Every site we built needed:
1. to talk to a relational database management system (RDBMS) to facilitate the collection of content from its users
2. a means for registering users and recognizing them upon their return to the site
3. a permission system to enable administration of the entire site, a section of the site, or an individual content item
4. a mechanism for grouping users so that they can be served content or given permissions appropriately
Instead of reproducing this for each client, we wrote a general data model, a few web pages, and some shared procedures, and called this collection of code the ArsDigita Community System (ACS).
We distributed the ACS free and open-source, not merely to be altruistic, but because it made sound business sense. If you are doing professional services, the best way to get your name out, have more clients find you (yes, free marketing), and improve the code base is to share it with the open-source world.
The ACS began as a small core of functionality, but more opportunities for code reuse quickly arose. Many of our clients wanted discussion forums. Quite a few needed ecommerce. Polls and portals and intranets and calendars and address books were repeatedly requested. It would have been foolish to build this functionality one-off for each client. It would have been a wasted opportunity to build this only for ourselves and not let our work reap the benefits of an open-source release. Hence we began the release of ACS modules that could run on top of the core. Dozens of useful modules were created, and that is what led to the adoption of the ACS by programmers and companies world-wide.
Growth
A small group of developers earning lots of money, making clients happy, and developing and releasing a useful software product is wonderful, but ... to make a substantial impact on the world, you gotta grow.
And grow we did. At first it was difficult to hire people because developers don't feel safe working for a company with no office or regularly-scheduled payroll. So, in the fall of 1998, we moved into an office. It didn't cost us much to rent a lovely old house in Harvard Square (complete with showers and kitchen, both which were well-appreciated after nights of obsessive coding). In January, we began a payroll system so that people's paychecks would no longer be tied to when our clients paid the invoices. Even if people were earning a bit less than before the structure was imposed, they were happy with the change. We were still earning a large profit each month. And now it was easy to hire people.
On January 1, 1999, ArsDigita had 5 employees. By January 1, 2000, we were up to 57, almost all of whom were developers. We had very little overhead and profits were rising. Around this time, we started looking in earnest for venture capital in order to accelerate growth and to allow ourselves the luxury of taking developers off of paying client projects so they could work full-time on our core product, the ArsDigita Community System (ACS).

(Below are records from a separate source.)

[r2SCAN+rVV10 and r2SCAN] AgP3Se6 (C2): elastic constant (C11) = 82.8 GPa, elastic constant (C12) = 27.2 GPa, elastic constant (C13) = 7.8 GPa, elastic constant (C22) = 41.8 GPa, elastic constant (C23) = 9.1 GPa, elastic constant (C33) = 33.3 GPa
[r²SCAN] hexagonal Sr3C3Te (No. 187): elastic constant (C11) = 82.0 GPa, elastic constant (C12) = 52.3 GPa, elastic constant (C13) = 18.4 GPa, elastic constant (C33) = 95.2 GPa, elastic constant (C44) = 26.0 GPa
[r²SCAN] tetragonal CdZnGe2P4 (No. 82): elastic constant (C16) = 0.0 GPa
[r2SCAN and HSE06] Gd3Lu13O24 (C2): elastic constant (C11) = 258 GPa, elastic constant (C12) = 118 GPa, elastic constant (C13) = 98.8 GPa, elastic constant (C22) = 238 GPa, elastic constant (C23) = 120 GPa, elastic constant (C33) = 259 GPa
[r2SCAN and PBEsol+U] cubic Na10EuSn12 (No. 217): elastic constant (C11) = 34.7 GPa, elastic constant (C12) = 18.0 GPa, elastic constant (C44) = 16.2 GPa
[r2SCAN+U and HSE06] monoclinic Bi3MnO7 (No. 6): elastic constant (C11) = 131 GPa, elastic constant (C12) = 53.5 GPa, elastic constant (C13) = 62.0 GPa, elastic constant (C22) = 204 GPa, elastic constant (C23) = 60.7 GPa, elastic constant (C33) = 157 GPa
[r2SCAN and HSE06] Na6CoSe4 (P63mc): elastic constant (C11) = 50.2 GPa, elastic constant (C12) = 25.3 GPa, elastic constant (C13) = 18.2 GPa, elastic constant (C33) = 42.3 GPa, elastic constant (C44) = 12.7 GPa
[r2SCAN and HSE06] cubic GdNiBi (No. 216): elastic constant (C11) = 180 GPa, elastic constant (C12) = 38.0 GPa, elastic constant (C44) = 41.8 GPa
[r²SCAN] Ag2Al2SeS3 (C2): elastic constant (C44) = 25.7 GPa, elastic constant (C55) = 16.5 GPa, elastic constant (C66) = 25.7 GPa, elastic constant (C15) = -8.8 GPa, elastic constant (C25) = 0.0 GPa, elastic constant (C35) = 2.8 GPa
[r²SCAN] orthorhombic BaSrAl4O8 (No. 44): elastic constant (C11) = 153 GPa, elastic constant (C12) = 52.8 GPa, elastic constant (C13) = 45.0 GPa, elastic constant (C22) = 194 GPa, elastic constant (C23) = 68.7 GPa, elastic constant (C33) = 151 GPa
[r²SCAN] rhombohedral trizinc tellurate (No. 146): elastic constant (C15) = -6.0 GPa
[r²SCAN] Cu2HgSiS4 (Pmn21): elastic constant (C11) = 122 GPa, elastic constant (C12) = 61.6 GPa, elastic constant (C13) = 53.7 GPa, elastic constant (C22) = 115 GPa, elastic constant (C23) = 49.8 GPa, elastic constant (C33) = 154 GPa
[r²SCAN] monoclinic ditantalum pentoxide (No. 8): elastic constant (C11) = 298 GPa, elastic constant (C12) = 106 GPa, elastic constant (C13) = 82.2 GPa, elastic constant (C22) = 256 GPa, elastic constant (C23) = 66.4 GPa, elastic constant (C33) = 291 GPa
[r²SCAN] monoclinic ScGa7N8 (No. 8): elastic constant (C44) = 95.1 GPa, elastic constant (C55) = 85.1 GPa, elastic constant (C66) = 86.1 GPa, elastic constant (C15) = -1.3 GPa, elastic constant (C25) = 2.7 GPa, elastic constant (C35) = -0.7 GPa
[r2SCAN+rVV10 and r2SCAN] In2Se2S (I41md): elastic constant (C11) = 49.4 GPa, elastic constant (C12) = 10.1 GPa, elastic constant (C13) = 7.8 GPa, elastic constant (C33) = 33.0 GPa, elastic constant (C44) = 11.8 GPa, elastic constant (C66) = 0.7 GPa
[r²SCAN] orthorhombic MgZnO2 (No. 33): elastic constant (C44) = 47.0 GPa, elastic constant (C55) = 46.4 GPa, elastic constant (C66) = 44.6 GPa
[r2SCAN+rVV10 and r2SCAN] tetragonal BaIn2Te4 (No. 97): elastic constant (C11) = 38.3 GPa, elastic constant (C12) = 16.0 GPa, elastic constant (C13) = 15.2 GPa, elastic constant (C33) = 61.2 GPa, elastic constant (C44) = 16.9 GPa, elastic constant (C66) = 15.0 GPa
[r2SCAN+U and HSE06] tetragonal SrLaMo2O8 (No. 82): elastic constant (C16) = 21.3 GPa
[PBEsol+U] hexagonal Ba3Fe2PtO9 (No. 186): elastic constant (C11) = 219 GPa, elastic constant (C12) = 84.2 GPa, elastic constant (C13) = 74.1 GPa, elastic constant (C33) = 234 GPa, elastic constant (C44) = 41.1 GPa
[r2SCAN+U and HSE06] monoclinic CoMn2SiO4 (No. 8): elastic constant (C46) = -11.8 GPa
[r²SCAN] Ga8As7P (F-43m): elastic constant (C11) = 120 GPa, elastic constant (C12) = 51.4 GPa, elastic constant (C44) = 61.8 GPa
[r2SCAN and HSE06] NaO3 (Imm2): elastic constant (C44) = 15.0 GPa, elastic constant (C55) = 8.0 GPa, elastic constant (C66) = 10.8 GPa
[r²SCAN] monoclinic Ag4CdSi2S7 (No. 9): elastic constant (C46) = 0.4 GPa
[r2SCAN+U and HSE06] orthorhombic Gd3FeO6 (No. 36): elastic constant (C11) = 241 GPa, elastic constant (C12) = 82.2 GPa, elastic constant (C13) = 92.3 GPa, elastic constant (C22) = 232 GPa, elastic constant (C23) = 91.1 GPa, elastic constant (C33) = 290 GPa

By the end of March 2000, we had 110 employees (almost double what we had 3 months previously), 7 offices, healthy profits, plenty of cash in the bank, and $20 million in annual revenue, with the revenue figures still on an upward trend.
Company culture
The amazing thing is that greed and ruthlessness were clearly not necessary for us to rake in the cash. ArsDigita managed to make a large profit giving away free software and training. The revenue came from services and support.
During the growth, we never gave up on our fundamental priciples. These principles that we lived by made the company a fun place to work where the opportunities for learning were enormous. It's easy to sleep at night when you know you are doing good things for your clients and for the world. And when the good things you're doing are also contributing the bottom line, directly or indirectly, you know you've got a winning company.